‘Small’ hard fork bug results in near zero-tx per block on Bitcoin Cash network
The Bitcoin Cash network underwent its planned hard fork upgrade on May 15, with a goal of implementing security and privacy features to the blockchain. Things, however, aren’t going as planned.
The protocol upgrade was activated on block 582680, but the network appeared to be stuck without new blocks produced for some time—it took approximately half an hour before the next block was produced. BitMEX Research pointed out a possible problem with the BCH hard fork, tweeting that “the number of txs per block is low (0 in the last 9 blocks, other than the coinbase txn).”

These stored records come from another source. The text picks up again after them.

Task: estimate the r2SCAN meta-GGA result for rubidium aluminate (No. 122).
Answer: formation energy from the elements -2.79 eV per atom

Q: What does r2SCAN+rVV10 give for Mg2BeAs2 (P3m1)?
A: The total magnetic moment per atom is 0.00 μ_B/atom.

Q: What does r2SCAN meta-GGA give for NaCoGeO4 (P2/c)?
A: The formation energy from the elements is -1.74 eV per atom.

Task: estimate the r2SCAN+rVV10 result for YH2Cl (R-3m).
Answer: total magnetic moment per atom 0.00 μ_B/atom

Q: What does DD-r2SCANH with spin-orbit coupling give for Hg3Te2Cl2 (I213)?
A: The offset of the lowest direct gap above the band gap computed with DD-r²SCANH is 0.00 eV.

Task: estimate the r2SCAN meta-GGA result for NaSiAsO5 (P1).
Answer: total magnetic moment per atom 0.00 μ_B/atom

Task: estimate the r2SCAN meta-GGA result for NiSi<sub>3</sub>U<sub>4</sub> (No. 140).
Answer: computed band gap 0.00 eV

Task: estimate the r2SCAN+rVV10 result for Sm2ZrN2S2 (R-3m) (remark: 4f moments left out).
Answer: total magnetic moment per atom 0.00 μ_B/atom

Task: estimate the HSE06 hybrid DFT result for K3Ac2Ta3O12 (R-3).
Answer: formation energy from the elements -2.86 eV per atom

Task: estimate the r2SCAN meta-GGA result for CrLiO<sub>4</sub>Tc (No. 44).
Answer: total magnetic moment per atom 0.00 μ_B/atom

Task: estimate the r2SCAN meta-GGA result for lanthanum iodide (No. 70).
Answer: computed E<sub>g</sub> (direct) 3.37 eV

Task: estimate the r2SCAN meta-GGA result for Sm2V2O3S2 (I4/mmm).
Answer: volume 15.2 Å³ per atom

It appears as if there may be a problem with the Bitcoin Cash hardfork upgrade, the number of txs per block is low (0 in the last 9 blocks, other than the coinbase txn). Our mempool has 1622 txs
Below chart is number of txs per block and the orange line is the hardfork point pic.twitter.com/UR3jQuN6Zm
— BitMEX Research (@BitMEXResearch) May 15, 2019
The BCH network had been processing only one transaction per block, essentially just the block reward, for the last 10 blocks until block 582697, in which it processed 89 transactions.
BU developer Greg Griffith explained on Reddit that the glitch had been an ABC client issue, stating that “any miner who is mining with ABC is affected. If they are mining with BU [Bitcoin Unlimited] they don’t have the issue.”

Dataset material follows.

Computed values

PET-OMAD-S (machine-learned potential) run on Be3Sn (space group P-6m2) finished: V/N = 14 Å³/atom
r²SCAN run on ordered Mg0.5Zn0.5O (space group P3m1) finished: V/N = 12 Å³/atom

The glitch, in which the BCH blocks did include any transactions except the Coinbase transaction, has caused the mempool to fill up. In fact, Reddit users pointed out that the mempool grew 10MB during the two hours that the network processed zero transactions per block.
In response, ABC developers are reportedly deploying a patch to solve the issue. Reddit user Ferriesta Patronum, a developer with Bitcoin Verde, explained that “there was a small bug in the mempool-acceptance rules for after the HF [hard fork] for reference-client-derived nodes.” Though no coins were in danger, the bug highlighted “the need for a more distributed codebase,” the developer stressed.
Still, the incident has prompted users to ask why such a major bug wasn’t caught before the release. To which Griffith answered: “Unfortunately tests do not cover 100% of the possibilities as much as developers might try to account for everything. Sometimes things are missed.”
This story will be updated as new information comes in.